In recent months concerns over the health effects of coal dust from rail cars at Norfolk Southern’s coal shipping terminal at Lamberts Point in Norfolk, have led to calls for action.
The issue of “fugitive dust” from coal cars has awakened the fears of residents of nearby West Ghent. The Virginian-Pilot reported on how environmental groups are stepping up their campaign on Norfolk Southern’s coal dust issue.
While Norfolk Southern has attempted to dismiss the concerns, I take issue with the railroad’s stance in a new video. As a Norfolk railroad injury lawyer I have seen far too many workers and other people hurt by the actions of big railroads.

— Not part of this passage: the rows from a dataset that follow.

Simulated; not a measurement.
{"formula": "ZnGeP2", "space_group": "I-42d", "property": "point defect", "of": {"defect": "Li on Zn's site"}, "method": {"name": "r²SCAN supercell at one k-point, searched from several starting structures in PBEsol, corrected for its size, and set against HSE06's band edges", "program": "VASP 6.6.1, with our DFT code for the band edges and the permittivity, and pydefect 0.10.1 for the correction", "known_error": "Twenty-four acceptors' levels were 0.26 eV from measured ones on average, and mostly too deep; formation energies were 0.5 eV off for Schottky and Frenkel pairs, nearly all in halides, and a like calculation of neutral oxygen vacancies was 0.8 eV off."}, "notes": ["Charges from +1 to −1 were calculated, in a supercell of 48 atoms whose images lie 10.1 Å apart. There, at one mean-value k-point, away from Γ, VASP relaxed six defect structures with PBEsol, and then, with r²SCAN, the best at each charge that the defect held. A relaxation stops, often at its first step in the second functional, once it is predicted to gain under 4 meV more in the first or 8 meV in the second, and that gain is counted. One that runs out of steps may have up to 50 meV left. The size correction (after Kumagai and Oba) uses a static permittivity of 12.1 to 12.4 by axis.", "Only the nearest neighbours are listed, so longer bonds may be left out.", "The remaining notes are on the crystal's structure and ground state.", "The gap in r²SCAN is typically 20 to 30% too narrow, by our tests."], "caution": "The crystal's structure or ground state is in some doubt; see the notes after the results.", "structure": {"cell": {"a": 5.447, "c": 10.73}, "sites": [["Zn", "4a", 0, 0, 0], ["Ge", "4b", 0, 0, 0.5], ["P", "8d", 0.2542, 0.25, 0.125]], "relaxed_in": "r²SCAN", "starting_structure": "a measured one from the Crystallography Open Database"}, "values": {"host_band_gap_eV": 1.89, "stable_charges": [0, -1], "transition_levels": [{"charges": "0/-1", "above_valence_band_eV": 0.03, "below_conduction_band_eV": 1.86, "kind": "shallow acceptor"}], "formation_energy_with_fermi_level_at_valence_band_top_eV": {"0": 1.23, "-1": 1.26}, "formation_energy_with_fermi_level_in_mid_gap_eV": 0.32, "growth_for_these_energies": {"favours_the_defect": "most", "chemical_potentials_from_elements_at_0_K_eV": {"Li": -1.1, "Zn": -0.84}, "in_equilibrium_with": ["elemental Ge", "solid LiP₂ (structure by analogy)"]}}, "ground_state": {"method": "r²SCAN", "program": "our DFT code", "energy_above_hull_meV_per_atom": 0, "magnetic_order": "none"}, "notes_on_the_results": {"notes": ["Aligned by the mean electrostatic potential, HSE06's valence-band top lies 0.29 eV below r²SCAN's, and its conduction-band bottom 0.16 eV above r²SCAN's, whose gap is 1.45 eV with the supercell's settings. Unless it is said below, a deep level stays put while those edges move, so its depth changes by that edge's shift.", "The level (0/−1) is shallow: no deeper state of its hole was found by a search that began in PBEsol, and a hydrogen-like model with a calculated band mass of 0.31 free-electron masses binds it by roughly 0.029 eV.", "At a charge of −1, it has 4 P at 2.36 Å, where Zn had 4 P at 2.36 Å.", "With the Fermi level less than 0.63 eV below the conduction-band bottom its energy is below zero, so it would form until it had pushed the Fermi level back.", "The remaining notes are on the crystal's structure and ground state.", "Learned potentials relaxed some other structures of this formula and put them higher, and DFT didn't calculate them, so one may still be lower."]}, "run_times": {"this_property": ["Our DFT code, r²SCAN single point (8 atoms, 75 k-points): 3 s on 4 vCPUs (AMD EPYC).", "Our DFT code, HSE06 single point with band energies (8 atoms, 5×5×5 k-mesh, bands at 3 k-points): 34 s on 16 vCPUs (AMD EPYC).", "Our DFT code, r²SCAN single point with band energies (8 atoms, 147 k-points, bands at 4 k-points): 4 s on 4 vCPUs (AMD EPYC).", "Our DFT code, r²SCAN DFPT Γ-point phonons, permittivity and Born charges with their ground state (8 atoms, 5×5×5 k-mesh, 6×6×6 k-mesh for the field's response in a reduced basis): 2.2 min on 16 vCPUs (Intel Xeon).", "pydefect, finite-size charge corrections, 5 runs: 2 to 3 s each on 4 vCPUs (Intel Xeon), summing to 11 s.", "Its runs, timed or not, include those on the perfect crystal, and any on an element, but not those behind its hull of competing phases."]}}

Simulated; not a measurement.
{"formula": "Sb2AsS2", "space_group": "C2/m", "property": "large polarons", "method": {"name": "r²SCAN+rVV10, by Fröhlich's model and Feynman's solution of it, from the band masses, the Born charges and the vibrations at Γ, with the response to a field in r²SCAN", "program": "dft", "known_error": "In our tests on six simple semiconductors and halides, the electrons' coupling lay within 20% of the value that follows from measurements in five (listed by Devreese, arXiv:cond-mat/0004497) and was half of it in CuCl (whose measured phonon we took from memory), and holes, edges of d or f bands and compounds of Pb, Bi or Po weren't tested."}, "notes": ["Spin–orbit coupling is left out. Where the edge is made of the p, d or f levels of Sb or As, it can change a mass severalfold, and the other values change with the mass.", "Masses are in electron masses, at the polar phonons' energy from each band edge, and α is the Fröhlich coupling. The model leaves out short-range forces, which can trap a carrier whatever its α.", "Here k is in the reciprocal vectors of the cell that is given."], "caution": "Some of these results are doubtful; see the notes after them.", "structure": {"cell": {"a": 10.886, "b": 3.95, "c": 12.747, "beta": 116.44}, "sites": [["Sb", "4i", 0.0499, 0, 0.3301], ["Sb", "4i", 0.1909, 0, 0.1011], ["As", "4i", 0.3949, 0, 0.5117], ["S", "4i", 0.2037, 0, 0.7369], ["S", "4i", 0.3996, 0, 0.0747]], "relaxed_in": "r²SCAN+rVV10", "starting_structure": "a measured one from the Crystallography Open Database"}, "values": {"electron_frohlich_coupling": null, "electron_polaron_binding_meV": null, "electron_polaron_mass_m_e": null, "hole_frohlich_coupling": null, "hole_polaron_binding_meV": null, "hole_polaron_mass_m_e": null, "mean_longitudinal_polar_phonon_meV": null}, "ground_state": {"method": "r²SCAN+rVV10", "program": "dft", "energy_above_hull_meV_per_atom": 0, "magnetic_order": "none"}, "notes_on_the_results": {"notes": ["A polar vibration is so soft that the coupling depends on small errors in the forces. The lowest polar one lies at 26 cm⁻¹, and its kinetic energy is 85% Sb and 14% As.", "ε∞ is 14.68 and ε₀ is 87.0, and 1/ε∞ − 1/ε₀, as a mean over directions, is 0.0494. The longitudinal polar modes that screen most lie between 5 and 37 meV. One mean stands for them only roughly. Of all this, only ε∞ counts as a value.", "Electrons, at the zone-boundary point k = (1, 0, −0.5): the conductivity mass is 0.20, and α uses ⟨√m⟩² = 0.30. Summed over the polar modes, α is 0.85, and with a mean phonon of 17 meV the length √(ħ/2mω) is 27.5 Å. The polaron is bound by 14.4 meV, and its mass is 0.25. With the band's anisotropy, the coupling is taken to add to the polaron's mass as α = 1.26 would in a round band. By direction and band, the masses run from about 0.077 to 0.93 or more, so one mass stands for them only roughly. None of these numbers for the electrons counts as a value, since they rest on that soft vibration.", "Holes, at the zone-boundary point k = (1, 0, −1): the conductivity mass is 0.33, and α uses ⟨√m⟩² = 0.38. Summed over the polar modes, α is 0.97, and with a mean phonon of 16 meV the length √(ħ/2mω) is 24.8 Å. The polaron is bound by 16.0 meV, and its mass is 0.41. With the band's anisotropy, the coupling is taken to add to the polaron's mass as α = 1.15 would in a round band. By direction and band, the masses run from about 0.17 to 1.0 or more, so one mass stands for them only roughly. None of these numbers for the holes counts as a value, since they rest on that soft vibration.", "With so narrow a calculated gap, ε∞ and a light band's mass can be far off, and the polarons' values with them.", "The remaining notes are on the crystal's structure and ground state.", "In r²SCAN+rVV10, a gap as narrow as this crystal's is often half the real one, or less."]}, "run_times": {"this_property": ["r²SCAN+rVV10 finite-difference Γ-point phonons with their ground state, 2 runs (10 atoms): 4.3 min (180 k-points) and 20 min (735 k-points) on 16 vCPUs (AMD EPYC).", "r²SCAN DFPT permittivity and Born charges with their ground state (10 atoms, 180 k-points, 288-point k-mesh for the field's response in a reduced basis): 6.2 min on 16 vCPUs (Intel Xeon).", "r²SCAN+rVV10 single point with band energies, 2 runs (10 atoms, 120 k-points, bands at 105 k-points): 19 s each on 16 vCPUs (AMD EPYC).", "Together these used 8.4 vCPU-hours."]}}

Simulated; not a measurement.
{"formula": "BaRhIrSb2", "space_group": "I-4m2", "property": "orbital make-up of the electronic states", "method": {"name": "r²SCAN+rVV10, with Löwdin's projections of the states", "program": "our DFT code", "known_error": "In our tests on 61 crystals, our DFT code and VASP agreed within 0.05 eV on a centre and 1 point on a share nine times in ten, but another choice of orbitals often changes a share by 10 to 60% of itself, and typically moves a centre by 0.1 eV, or by 0.3 for an early metal's d and 0.7 for a metal's p."}, "notes": ["Our DFT code projects the states on free atoms' orbitals, made orthogonal by Löwdin's method, and our own script averages over energy, so counts and shares are approximate.", "A shell's centre is the mean energy of the middle 80% of its filled states, over all its element's atoms, and its marks are the means around their 10% and 90% points. Its count includes its share of the bonds, so a formally empty shell has one too.", "Energies are from the Fermi level, and states are counted down to −12 eV, or −17 for Ba 5p, Sb 5s and Sb 5p. A shell may have gaps between its marks, so its centre is a mean and needn't be a level. Weight in a distant band can pull a mark far out, and the centre too.", "Densities of states are of both spins, and are converged to about 5%, except beside narrow peaks and in dips. Those at the Fermi level are averaged over about 0.1 eV, so beside a steep edge they take in its tail.", "The rest of the states lies in shells that aren't named, such as most elements' outer s, or in no orbital, as between the atoms. Most metals' empty p shells aren't projected on, so their neighbours' counts and shares take in part of that weight.", "The empty d shell of Ba is projected on for the shares, and not for the counts.", "The d shell of Ba is wide enough to take in part of the neighbours' states, so its weight at the Fermi level can be too high.", "These states are calculated without spin–orbit coupling, which would split Ba 5p, Ir 5d and Sb 5p."], "values": {"filled_shells": {"Ba 5p": {"electrons_per_atom": 6.0, "centre_eV": -14.25, "lower_mark_eV": -14.6, "upper_mark_eV": -13.6}, "Rh 4d": {"electrons_per_atom": 8.5, "centre_eV": -2.93, "lower_mark_eV": -5.0, "upper_mark_eV": -1.4}, "Ir 5d": {"electrons_per_atom": 8.2, "centre_eV": -3.15, "lower_mark_eV": -5.2, "upper_mark_eV": -1.4}, "Sb 5s": {"electrons_per_atom": 1.7, "centre_eV": -10.17, "lower_mark_eV": -11.2, "upper_mark_eV": -5.1}, "Sb 5p": {"electrons_per_atom": 3.7, "centre_eV": -3.88, "lower_mark_eV": -5.8, "upper_mark_eV": -1.1}}, "states_at_the_fermi_level_per_eV_per_atom": 0.52, "mean_states_per_eV_per_atom_in_ranges_from_the_fermi_level": {"−1.5 to 0 eV": 0.41, "−0.3 to 0 eV": 0.49, "0 to 0.3 eV": 0.54, "0 to 1.5 eV": 0.68}, "shares_at_the_fermi_level_percent": {"Ba 5d": 27, "Sb 5p": 26, "Ir 5d": 17, "Rh 4d": 16, "Sb 5s": 3, "the rest": 11}, "states_at_the_fermi_level_per_eV_per_atom_of_its_element": {"Ba 5d": 0.7, "Rh 4d": 0.41, "Ir 5d": 0.43, "Sb 5s": 0.04, "Sb 5p": 0.34}}, "structure": {"cell": {"a": 4.228, "c": 13.704}, "sites": [["Ba", "2a", 0, 0, 0], ["Rh", "2c", 0, 0.5, 0.25], ["Ir", "2d", 0, 0.5, 0.75], ["Sb", "4e", 0, 0, 0.36]], "relaxed_in": "r²SCAN+rVV10", "starting_structure": "a calculated one from the Alexandria database"}, "ground_state": {"method": "r²SCAN+rVV10", "program": "our DFT code", "energy_above_hull_meV_per_atom": 58, "magnetic_order": "none"}, "notes_on_the_results": {"notes": ["Within 1.5 eV of the Fermi level the density of states, per eV and atom and averaged over about 0.1 eV, is highest (0.97) at +0.85 eV. It stays above half of that from −0.18 to +1.13 eV. Within 1.5 eV of the Fermi level it is lowest (0.28) at −0.70 eV."]}, "run_times": {"this_property": ["Our DFT code, r²SCAN+rVV10 single point with density of states, 2 runs (5 atoms, 9×9×9 k-mesh, 16×16×16 k-mesh for the density of states): 26 to 34 s each on 16 vCPUs (AMD EPYC).", "Of these, the runs added for the analysis of the shells (methods run: r²SCAN+rVV10) used 9.1 vCPU-minutes.", "Of these, the runs added for the analysis of the Fermi level (methods run: r²SCAN+rVV10) used 6.9 vCPU-minutes.", "A calculation may also rest on runs that weren't added for it."]}}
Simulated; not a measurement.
{"formula": "CsHg2AuCl8", "space_group": "P-1", "property": "orbital make-up of the electronic states", "method": {"name": "r²SCAN+rVV10, with Löwdin's projections of the states", "program": "our DFT code", "known_error": "In our tests on 61 crystals, our DFT code and VASP agreed within 0.05 eV on a centre and 1 point on a share nine times in ten, but another choice of orbitals often changes a share by 10 to 60% of itself, and typically moves a centre by 0.1 eV, or by 0.3 for an early metal's d and 0.7 for a metal's p."}, "notes": ["Our DFT code projects the states on free atoms' orbitals, made orthogonal by Löwdin's method, and our own script averages over energy, so counts and shares are approximate.", "A shell's centre is the mean energy of the middle 80% of its filled states, over all its element's atoms, and its marks are the means around their 10% and 90% points. Its count includes its share of the bonds, so a formally empty shell has one too.", "Energies are from the valence-band top, and states are counted down to −12 eV, or −17 for Cs 5p, Hg 5d and Cl 3p. A shell may have gaps between its marks, so its centre is a mean and needn't be a level. Weight in a distant band can pull a mark far out, and the centre too.", "The shares of the highest filled and the lowest empty state are means over any states that are degenerate with them. Those within 0.3 eV can differ, since a flatter band nearby can outweigh that state.", "The rest of the states lies in shells that aren't named, such as most elements' outer s, or in no orbital, as between the atoms. Most metals' empty p shells aren't projected on, so their neighbours' counts and shares take in part of that weight.", "The empty d shell of Cs isn't projected on, so the other atoms' shares take in part of that weight.", "These states are calculated without spin–orbit coupling, which would split Au 5d, Cs 5p and Hg 5d.", "The remaining notes are on the crystal's structure and ground state.", "In our tests on compounds of Rh, Ir, Pd, Pt or Au with oxygen or a halogen, the gap in r²SCAN+rVV10 was typically 30 to 50% narrower than HSE06's, which may itself be too wide."], "caution": "The crystal's structure or ground state is in some doubt; see the notes after the results.", "structure": {"cell": {"a": 6.553, "b": 6.787, "c": 9.106, "alpha": 81.83, "beta": 77.77, "gamma": 67.75}, "sites": [["Cs", "1a", 0, 0, 0], ["Hg", "2i", 0.4554, 0.4968, 0.7179], ["Au", "1b", 0, 0, 0.5], ["Cl", "2i", -0.0537, 0.7737, 0.7071], ["Cl", "2i", 0.0465, 0.7382, 0.3463], ["Cl", "2i", 0.3817, 0.3033, 0.9413], ["Cl", "2i", 0.4841, 0.2497, 0.471]], "relaxed_in": "r²SCAN+rVV10", "starting_structure": "a calculated one from the Alexandria database"}, "values": {"filled_shells": {"Cs 5p": {"electrons_per_atom": 6.0, "centre_eV": -6.34, "lower_mark_eV": -6.4, "upper_mark_eV": -5.9}, "Hg 5d": {"electrons_per_atom": 9.9, "centre_eV": -5.43, "lower_mark_eV": -6.2, "upper_mark_eV": -3.9}, "Au 5d": {"electrons_per_atom": 9.0, "centre_eV": -3.53, "lower_mark_eV": -5.3, "upper_mark_eV": -0.7}, "Cl 3p": {"electrons_per_atom": 5.5, "centre_eV": -1.63, "lower_mark_eV": -4.4, "upper_mark_eV": -0.4}}, "shares_within_0.3_eV_of_the_valence_band_top_percent": {"Cl 3p": 83, "Au 5d": 11, "Hg 5d": 4, "the rest": 2}, "shares_within_0.3_eV_of_the_conduction_band_bottom_percent": {"Cl 3p": 63, "Au 5d": 32, "the rest": 5}, "shares_of_the_highest_filled_state_percent": {"Cl 3p": 80, "Au 5d": 14, "Hg 5d": 4, "the rest": 1}, "shares_of_the_lowest_empty_state_percent": {"Cl 3p": 61, "Au 5d": 33, "the rest": 5}}, "ground_state": {"method": "r²SCAN+rVV10", "program": "our DFT code", "energy_above_hull_meV_per_atom": 53, "magnetic_order": "none"}, "notes_on_the_results": {"notes": ["The highest energy at which Cs 5p holds most of the states is −6.29 eV, with no empty range between that and the next filled states.", "The remaining notes are on the crystal's structure and ground state.", "The crystal's relaxation moved far from the starting structure."]}, "run_times": {"this_property": ["Our DFT code, r²SCAN+rVV10 single point with density of states (12 atoms, 60 k-points, 630-point k-mesh for the density of states): 93 s on 16 vCPUs (Intel Xeon)."]}}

A subsequent article in the Virginian-Pilot makes the lack of safeguards at Lamberts Point clear.
In the early 1990s, exports were booming and it was the largest coal shipping terminal in the northern hemisphere, leading to the construction of two more silos and conveyor belts.
It also meant regulation. Lamberts Point lacked an air permit because it predated the 1970 federal Clean Air Act and the oversight that followed from that.
The state Department of Air Pollution Control issued the railway company its first air pollution permit for coal dust in 1992, according to reports, but it only placed limits on dust related to new construction and did not put a limit on “fugitive dust.”
Put simply all of the thousands of uncovered railroad cars containing coal at Lamberts Point are not covered by the limits. Nor are the chutes that fill ships with coal.
“In effect, there are no coal dust emission limits for Lamberts Point, provided the terminal doesn’t handle more coal than allowed each year by the state; the company hasn’t come close in years,” reported the Pilot.
This is an extremely worrying problem. There’s plenty of evidence out there about the detrimental health impacts of breathing coal dust.